I think we should remove the text "variable" from the first cell. I know its supposed to be a heading for the column, but i read it as for the row and was confused. I dont think we need it.

the first row is the part that really confused me. these are node IDs, which the researcher might never have seen before (and certainly won't recognize the nodes by). The intent of that row is to provide a shortcut for "use all in this column". I think it would improve things to (1) show a node 'preview' in the header area, using the same logic as network canvas (so, render a node in the correct color, with the correct label), (2) change the labels for the first row selects to "Use all values from this node".

then, I think "not a match" should be given higher visual priority. right now it is covered by the "skip" button, which is at the bottom in the button group. I think perhaps we could put it on the first row as a third select option that greys out the rest of the table when selected. If you don't like that idea, how about making the button row fixed, so that the button is always visible?. Either way I think we should change the text to "Not a match".

the "resolve" button is a primary action, and so should be in the primary color.

Mockup:

rebeccamadsen commented 4 years ago

What's the best way to test this? What kind of script path and arguments should I be using?

wwqrd commented 4 years ago

@rebeccamadsen This has a couple more outstanding things to do on it now - I'll write up some detailed intructions when it's ready to go.

wwqrd commented 4 years ago

@rebeccamadsen for the script path I think the best one to use would be Simple.py (https://github.com/codaco/entity-resolution-sample), no arguments, full system path. It will assign random probabilities to node pairs.

Hopefully the rest is relatively self explanatory - but if not let's work on improving the UI so that it is!

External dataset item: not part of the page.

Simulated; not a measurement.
{"formula": "CaCeGeO5", "space_group": "C2/c", "property": "vacancy", "of": {"defect": "Ca vacancy", "charge": 0}, "method": {"name": "r²SCAN supercell, relaxed in a fixed cell", "program": "dft", "known_error": "In 25 pure metals the vacancy's energy was 0.3 eV from the measured one on average and up to 1.1 eV off, and five vacancies other than O's in compounds with a gap were 0.2 to 1.1 eV too low; no alloy or metallic compound was checked, and of magnetic compounds only two oxides, whose O vacancies were 0.3 and 0.9 eV too high."}, "notes": ["Only the neutral defect was calculated, though in a crystal with a gap a charged one may cost less.", "The remaining notes are on the crystal's structure and ground state.", "The gap in r²SCAN is typically 20 to 30% too narrow, by our tests."], "values": {"formation_energy_with_its_atom_put_in_its_element_eV": null, "element_as": null, "change_of_net_moment_muB": null}, "structure": {"cell": {"a": 6.909, "b": 9.438, "c": 7.694, "beta": 110.45}, "sites": [["Ca", "4e", 0, 0.3422, 0.25], ["Ce", "4a", 0, 0, 0], ["Ge", "4e", 0, 0.6785, 0.25], ["O", "4e", 0, 0.0999, 0.25], ["O", "8f", 0.1324, 0.2104, 0.6453], ["O", "8f", 0.1595, 0.4391, 0.9165]], "relaxed_in": "r²SCAN", "starting_structure": "a calculated one from the Alexandria database"}, "ground_state": {"method": "r²SCAN", "program": "dft", "energy_above_hull_meV_per_atom": 103, "magnetic_order": "none"}, "notes_on_the_results": {"notes": ["Its energy isn't settled. Of the 41 atoms over 5.0 Å away, it moves 1 by more than the 0.5 Å that is allowed. The largest such move is Ca's 0.72 Å, so the supercell may be too small for it, or the crystal unstable. The crystal itself has a lower form, into which the defect lets it relax. With the atom put back, the supercell of 80 atoms relaxes to 11 meV per atom under the crystal, or 0.90 eV in all. There Ca has moved furthest, by 0.63 Å, and to within 0.1 Å the space group is P-1. In a supercell of 80 atoms that repeats every 10.6 Å, the calculation gave 8.99 eV for the vacancy, against fcc Ca (space group Fm-3m). The vacancy is set against the supercell relaxed without it, which lies 0.90 eV under the undistorted crystal. A lone vacancy's energy in this crystal may be very different, so nothing here counts as a value. A learned potential (PET-OMat) finds the crystal itself ready to distort, as DFT does, so DFT started from the undistorted crystal. There was no general search for other minima, and one may be lower. Three further starting structures for DFT had a new bond between two of the vacancy's anions. One of those gave the lowest form. Its lead over the other forms may include the crystal's own gain."]}, "run_times": {"this_property": ["The learned potential PET-OMat, relaxations of a supercell with a vacancy (79 atoms, 1 defect position): 1.9 min on 16 vCPUs (AMD EPYC).", "r²SCAN relaxation in a fixed cell, 7 runs (8 k-points): from 35 s (80 atoms, 7 steps) to 2.6 min (79 atoms, spin-polarised, 7 steps) on 16 vCPUs, summing to 11 min.", "r²SCAN single point, 10 runs: from 36 s to 2.3 min (both of those: 79 atoms, 8 k-points, spin-polarised) on 16 vCPUs, summing to 10 min.", "r²SCAN single point, 2 runs (16 atoms): 22 s (40 k-points) and 35 s (90 k-points) on 4 vCPUs (Intel Xeon).", "Together these used 6.4 vCPU-hours.", "Its runs, timed or not, include those on the perfect crystal, but not any shared ones behind its element's energy."]}}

Some known issues/questions:

csv/json options don't 100% match up, for example entity resolution casts ego as a node type, so "include ego data" is redundant
generally I think the code could do with some refactoring, but maybe that's a second iteration? Anything obvious please let me know

rebeccamadsen commented 4 years ago

The python file is a local file or do I use the url? Should I need to quote the filename if there are spaces in the name? How long should it take to run this? I'm thinking I don't have the filename right or something since I've been waiting for awhile.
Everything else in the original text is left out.